The Thursday of this year’s RESI Conference will mark the 10th anniversary of one of the iconic events of the credit crunch.
It was a decade ago, to the day, that savers who were looking to withdraw their funds queued outside branches of the stricken building society Northern Rock.
Today the housing market is affected by a combination of the long-term effects of the global financial crisis and the political and economic uncertainty that stems from the electorate’s decision to leave the EU.
The legacy of 2007 includes much higher deposits for first-time buyers, who are far more reliant on the ‘bank of mum and dad’ or Help to Buy to get on the housing ladder.
It also means fewer moves among those with a mortgage looking to trade up and greater-than-ever pressure on the private rented sector.

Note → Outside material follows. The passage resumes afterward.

DFT results

crystal  space group  system  method  mean distance to the closest neighbouring atom [Å]  slab thickness between the outermost nuclei [Å]  min. internuclear distance [Å]
Mo<sub>2</sub>Nb (10-10)  P-3m1  15.5 Å film  DFT (r2SCAN)  2.663  13.92  2.521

According to MACE-MPA-0+D3(BJ) (machine-learned potential), Ga2TeSe (space group P3m1, no. 156) (P3m1-type order, 0% pairs of dissimilar atoms) has an energy relative to the P-6m2 order with 33% unlike pairs of 12.95 meV/atom. At the TM level, In2TeSe (space group P3m1) (P3m1 order with 0% unlike pairs) (remark: doubtful: it includes the strain energy of another functional's geometry) shows an energy relative to the P-6m2 order with 33% unlike pairs of 0.084 meV/atom.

For a long time, housing policy was heavily focused on trying to support the resulting falling levels of home ownership among younger generations.

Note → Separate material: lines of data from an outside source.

First-principles data

| Formula | Space group | Case | Method | Result |
|---|---|---|---|---|
| In2BiSe (indium bismuth selenide) | R-3m, rhombohedral | - | r2SCAN+rVV10 | volume 27 Å^3/atom |
| Ni12CuGe3 (nickel copper germanide) | P4/mmm, tetragonal | (112) surface | r2SCAN | surface energy per unit area 2.0 J/m2 |
| CaGaH5 | P21 | (10-1) surface | r2SCAN | electron affinity (semilocal DFT) 2.48 eV; semi-local DFT ionization potential (IP) 6.99 eV |
| BaGeTeO6 | P312, trigonal | - | r2SCAN | volume 15 Å^3/atom |
| YMg2Si2 (yttrium magnesium silicide) | P-3m1, trigonal | (10-11) surface | r2SCAN | surface energy per unit area 0.8 J/m2 |
| NiSb2O4 | P42/mbc, tetragonal | neutral Ni vacancy, Ni-rich chemical potentials | r2SCAN+U | formation energy E_f 4.7 eV |
| Gd2RuGa4Sn2 intermetallic | I4/mmm, tetragonal | - | r2SCAN | net spin moment 0.0 μ_B/atom |
| PbSb2O6-type SrSb2O6 | P-31m | - | G0W0 from r2SCAN | theoretical smallest vertical QP gap minus fundamental QP gap (G₀W₀ without e–h interaction) 0.27 eV |
| HfRhSi (hafnium rhodium silicide) | Pnma, orthorhombic | dilute Co impurity | r2SCAN | heat of solution of cobalt on the rhodium sublattice -0.56 eV; E_sol(Co_Rh) at the solubility limit 0.15 eV; relaxation volume of Co on the Rh site -3.5 Å^3 |
| Hf4CdC3 | P63/mmc | - | r2SCAN | ΔH_f -0.9 eV per atom |
| MnNb2O6 (manganese(II) niobate) | Pbcn, orthorhombic | - | r2SCAN+rVV10 | largest atomic magnetic moment 4.09 μ_B; μ_0M 0.00 T; energetic preference for ferromagnetism over the lowest-lying alternative ordering -3 meV per magnetic atom |
| SrNd2Se4 (strontium neodymium selenide) | I-42d, tetragonal | (301) surface | r2SCAN+rVV10 | surface energy per unit area 0.9 J/m2 |
| Mg2Al2Po5 | P-3m1, trigonal | - | r2SCAN+rVV10 | shear modulus 15 GPa; modulus of elasticity in tension 39 GPa |
| Sb2Se2S(100) surface | Pnma, orthorhombic | slab: large | the study of adsorption in HSE06+D4 (starting from r2SCAN+rVV10's structures) | ΔE_ads(CO) at the HSE06-D4 level -0.20 eV |
| GdMnAl4 intermetallic | Pmma, orthorhombic | - | r2SCAN | lowest antisite pair formation energy 1.44 eV |
| V36Rh17PdC18 (vanadium rhodium palladium carbide) | P-6m2, hexagonal | - | r2SCAN | net spin moment 0.0 μ_B/atom |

The 2016 decision to leave the EU has meant a change in political leadership that has heralded a much broader approach to housing. This was first hinted at this time last year, as the then new housing minister gave his first major speech in his new position.

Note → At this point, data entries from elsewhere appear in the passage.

crystal & space group & case & functional & remark & result \\
\hline
α-cristobalite SiO2(101) with 4.9 single silanols per nm² & - & O atom (in a molecule with no bond to the surface; bonded to C and Si; accepting an H bond from O) of intact adsorbed (3-aminopropyl)triethoxysilane, coverage 0.61 per nm² & HSE06 ΔSCF on r²SCAN+rVV10 geometries & not checked against measurements & core-level O 1s binding-energy shift (relative to O bonded to C and Si in gaseous APTES) 0.50 eV \\
clean Ge(100)-p(2×2) surface with asymmetric dimers & - & O atom (in CO; bonded to C) of reacted Mo(CO)6 (split into C5MoO5 (on Ge) and CO (on Ge)), coverage 0.78 per nm² & r²SCAN ΔSCF on r²SCAN+rVV10 geometries & not checked against measurements; other products may be lower; less sure, as electrons probably drifted into a level that the hole pulls down & core-level O 1s binding-energy shift (relative to O bonded to C in gaseous hexacarbonylmolybdenum) -1.45 eV; final-state (screening) part of the O 1s shift (relative to O bonded to C in gaseous hexacarbonylmolybdenum) -2.50 eV \\
amorphous InGaZnO4 & - & O atom (neighbours Ga at 1.84 Å (which has 4 O), Zn at 1.91 Å (4 O), Zn at 1.91 Å (4 O); 3.47 Å from the defect) at an O vacancy holding one H (charge -1; as H on metal; the missing O was bonded to 2 Ga and 1 Zn; nearest metals In at 2.0 Å, In at 2.1 Å, In at 2.4 Å, Ga at 2.8 Å and Ga at 3.5 Å) & HSE06 ΔSCF on r²SCAN geometries & not checked against measurements; a learned potential made the glass; it may ionize in a larger cell; metals trap two of the electrons, and in HSE06 such forms are almost never as stable as charge +1; without the cell's charged background, about 0.2 eV higher per unit of positive charge & O 1s core-level binding energy shift relative to the O average in the defect-free film -0.53 eV \\
amorphous In-Zn-O with In:Zn = 1:3 & - & O atom (neighbours Zn at 1.95 Å (which has 4 O), Zn at 2.07 Å (4 O), Zn at 2.08 Å (4 O), In at 2.11 Å (5 O); 2.44 Å from the defect) at an O vacancy (charge 0; the missing O was bonded to 3 In and 1 Zn; nearest metals In at 2.0 Å, In at 2.0 Å, In at 2.7 Å, Zn at 2.7 Å and Zn at 2.9 Å) & r²SCAN ΔSCF & not checked against measurements; a learned potential made the glass; it may ionize in a larger cell & O 1s core-level binding energy shift relative to the O average in the defect-free film 0.50 eV \\
Si$_4$O$_5$N$_2$/Si(001) stack & - & O atom (bonded to 2 Si at 1.62 to 1.64 Å with an angle of 131°; 0.2 Å from the defect's centre; 3.2 Å into the amorphous Si4O5N2 from the interface) at an N vacancy (charge -1; 3.0 Å into the amorphous Si4O5N2 from the interface) in a stack & PBEsol ΔSCF on HSE06 geometries & atoms' shifts narrowly missed their lab check; one small model of the interface; atoms move off their sites & O 1s core-level shift relative to the same atom in the defect-free structure 0.03 eV; initial-state component of the O 1s CLS vs. the same atom in the defect-free cell -0.18 eV; final-state relaxation contribution to the O 1s BE shift vs. the same atom with no defect 0.21 eV \\
hexagonal La$_2$O$_3$ & P$\bar{3}$m1 & germanium on the lanthanum site (Ge$_{La}$), charge -1, atom: O with 1 Ge at 1.91 Å and 3 La at 2.48 to 2.62 Å, 1.9 Å from the defect & r²SCAN ΔSCF & such values missed their lab check & O 1s binding energy shift with respect to the corresponding site in the pristine bulk 0.36 eV; O 1s binding energy minus its site-averaged value in the defect-free lattice 0.49 eV; initial-state component of the oxygen 1s XPS chemical shift, referenced to the same crystallographic site in the defect-free host 0.43 eV; final-state contribution to the O 1s core-level shift relative to the same site in the perfect crystal -0.07 eV \\
amorphous-phase In$_2$O$_3$ & - & O atom (neighbours In at 2.09 Å (which has 6 O), In at 2.15 Å (5 O), In at 2.17 Å (5 O), In at 2.22 Å (6 O)), defect-free, quenched sample 4 & LAK ΔSCF on r²SCAN geometries & not checked against measurements; a learned potential made the glass & O 1s core-level binding energy shift relative to the O average in the defect-free film 0.06 eV \\
amorphous In-Ga-Zn-O (In:Ga:Zn = 2:1:2) & - & O atom (of those within 4 Å) whose 1s level changes most at an O vacancy holding two H (charge 0) & r²SCAN ΔSCF & not checked against measurements; a learned potential made the glass; some sites include a lasting rearrangement of the glass & O 1s BE shift vs. the defect-free film's O mean (average of 4 sites) 0.00 eV; minimum ΔE$_B$(O 1s) over 4 sites, referenced to the mean for O in the defect-free film -0.78 eV; O 1s chemical shift with respect to the average O 1s binding energy in the defect-free film, highest of 4 sites 0.74 eV; 1σ scatter in ΔE$_B$(O 1s) over 4 sites 0.63 eV \\
amorphous-phase Ga$_2$O$_3$ & - & O atom (neighbours Ga at 1.78 Å (which has 4 O), Ga at 1.78 Å (4 O); 3.63 Å from the defect) at an O vacancy (charge 0; the missing O was bonded to 3 Ga; nearest metals Ga at 1.3 Å, Ga at 1.7 Å, Ga at 2.4 Å, Ga at 3.3 Å and Ga at 3.7 Å) & r²SCAN ΔSCF & not checked against measurements; a learned potential made the glass & O 1s core-level binding energy shift relative to the O average in the defect-free film -0.90 eV \\
amorphous In-Ga-Zn-O (In:Ga:Zn = 3:1:2) & - & O atom (of a hydroxyl; neighbours In at 2.20 Å (which has 6 O), In at 2.20 Å (4 O), In at 2.25 Å (6 O); H at 0.999 Å; 1.0 Å from the defect) at an O vacancy holding two H (charge +2; as one H on metal and a hydroxyl; the missing O was bonded to 2 In, 1 Ga and 1 Zn; nearest metals In at 2.0 Å, In at 2.2 Å, Ga at 2.2 Å, Zn at 2.9 Å and Ga at 3.4 Å) & r²SCAN ΔSCF & a learned potential made the glass; without the cell's charged background, about 0.2 eV higher per unit of positive charge & O 1s core-level binding energy shift relative to the O average in the defect-free film 1.23 eV \\
amorphous In-Ga-Zn-O (In:Ga:Zn = 2:2:1) & - & O atom (of a hydroxyl; neighbours Zn at 2.01 Å (which has 4 O), In at 2.14 Å (6 O), In at 2.54 Å (6 O); H at 0.981 Å; 0.98 Å from the defect) at interstitial H (charge -1; as a hydroxyl; nearest metals Zn at 2.5 Å, In at 2.7 Å, Zn at 2.7 Å, In at 3.0 Å and Ga at 3.1 Å) & LAK ΔSCF on r²SCAN geometries & a learned potential made the glass; metals trap two of the electrons, and in HSE06 such forms are almost never as stable as charge +1; without the cell's charged background, about 0.2 eV higher per unit of positive charge & O 1s core-level binding energy shift relative to the O average in the defect-free film 1.50 eV \\
amorphous In-Ga-Zn-O (In:Ga:Zn = 1:3:6) & - & O atom (neighbours Ga at 1.82 Å (which has 4 O), Zn at 1.95 Å (4 O), Zn at 1.99 Å (4 O); 2.77 Å from the defect) at an O vacancy (charge +2; the missing O was bonded to 1 In, 2 Ga and 1 Zn; nearest metals Zn at 2.3 Å, In at 2.6 Å, Ga at 2.8 Å, Ga at 2.9 Å and Ga at 3.1 Å) & LAK ΔSCF on r²SCAN geometries & not checked against measurements; a learned potential made the glass; without the cell's charged background, about 0.2 eV higher per unit of positive charge & O 1s core-level binding energy shift relative to the O average in the defect-free film 0.17 eV \\
monoclinic HfO2 & P21/c & La on Hf's site next to a vacancy of O, charge +1, on the O site with 3 Hf at 2.04 to 2.14 Å, atom: O with 2 Hf at 1.99 to 2.09 Å and 1 La at 2.21 Å, 2.2 Å from the defect & r²SCAN ΔSCF & such values missed their lab check & O 1s binding energy shift with respect to the corresponding site in the pristine bulk -0.19 eV; O 1s binding energy minus its site-averaged value in the defect-free lattice -0.43 eV; initial-state component of the oxygen 1s XPS chemical shift, referenced to the same crystallographic site in the defect-free host -0.18 eV; final-state contribution to the O 1s core-level shift relative to the same site in the perfect crystal -0.01 eV \\
clean NiAl(110) & - & O atom (bonded to C, and to Al of the surface; accepting an H bond from O) of intact adsorbed hexafluoroacetylacetone (enol), coverage 1.08 per nm² & PBEsol ΔSCF on r²SCAN+rVV10 geometries & not checked against measurements & core-level O 1s binding-energy shift (relative to O bonded to C in gaseous Hhfac, after adding the adsorbate-free surface's work function) -2.82 eV \\
Hf$_{0.5}$Zr$_{0.5}$O$_2$ (orthorhombic) between two W(001) contacts & - & O atom (bonded to 1 W at 2.00 Å and 3 Zr at 2.12 to 2.44 Å; 1.9 Å into the orthorhombic Hf0.5Zr0.5O2 from the electrode's outer plane that the polarization points away from) in a stack & PBEsol ΔSCF on r²SCAN geometries & atoms' shifts narrowly missed their lab check; one small model of the interface; the shift's zero is unsure by a few tenths of an eV & O 1s XPS chemical shift referenced to the mean line of atoms 3 to 5.5 Å from the metal in orthorhombic Hf$_{0.5}$Zr$_{0.5}$O$_2$ -0.25 eV; initial-state part of the O 1s shift (relative to the mean line 3 to 5.5 Å from the metal in the orthorhombic Hf0.5Zr0.5O2) 0.45 eV; final-state (screening) part of the O 1s shift (relative to the mean line 3 to 5.5 Å from the metal in the orthorhombic Hf0.5Zr0.5O2) -0.70 eV \\
amorphous In-Ga-Zn-O (In:Ga:Zn = 4:2:3) & - & O atom (neighbours Ga at 1.88 Å (which has 4 O), In at 2.05 Å (5 O), In at 2.06 Å (5 O); 2.43 Å from the defect) at an O vacancy (charge 0; the missing O was bonded to 3 In and 1 Zn; nearest metals Zn at 1.8 Å, In at 2.1 Å, In at 2.6 Å, In at 2.7 Å and Ga at 3.1 Å) & r²SCAN ΔSCF & not checked against measurements; a learned potential made the glass & O 1s core-level binding energy shift relative to the O average in the defect-free film -0.03 eV \\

A housing white paper then followed. Although it didn’t exactly set the industry alight with excitement at the time, it confirmed a desire to make planning more proactive and responsive to housing need. It also looked to expand the range of developers and what was being built.
The progress of that housing white paper appears to have been impeded by a Brexit-induced general election, which resulted in last year’s headline speaker losing his parliamentary seat. While we are seeing more permissions granted, this is yet to be fully translated into housing delivery - with a particular shortfall in the South East. We wait to see whether, with Brexit dominating the political agenda, progress on housing policy that addresses this will continue to be maintained.
Certainly the challenge in increasing housing delivery has not been made any easier by a more muted housing market, particularly in the capital where housing shortages and issues of affordability are at their most acute.
Yet the industry continues to innovate. Build-to-rent at last appears to be gathering real momentum. The aspirations of housing associations to develop more housing appear to have been restored. Proptech is fast becoming a catalyst for disruption.
So there will be no shortage of topics for debate at RESI 2017, and not just because of the political and economic events of the past decade.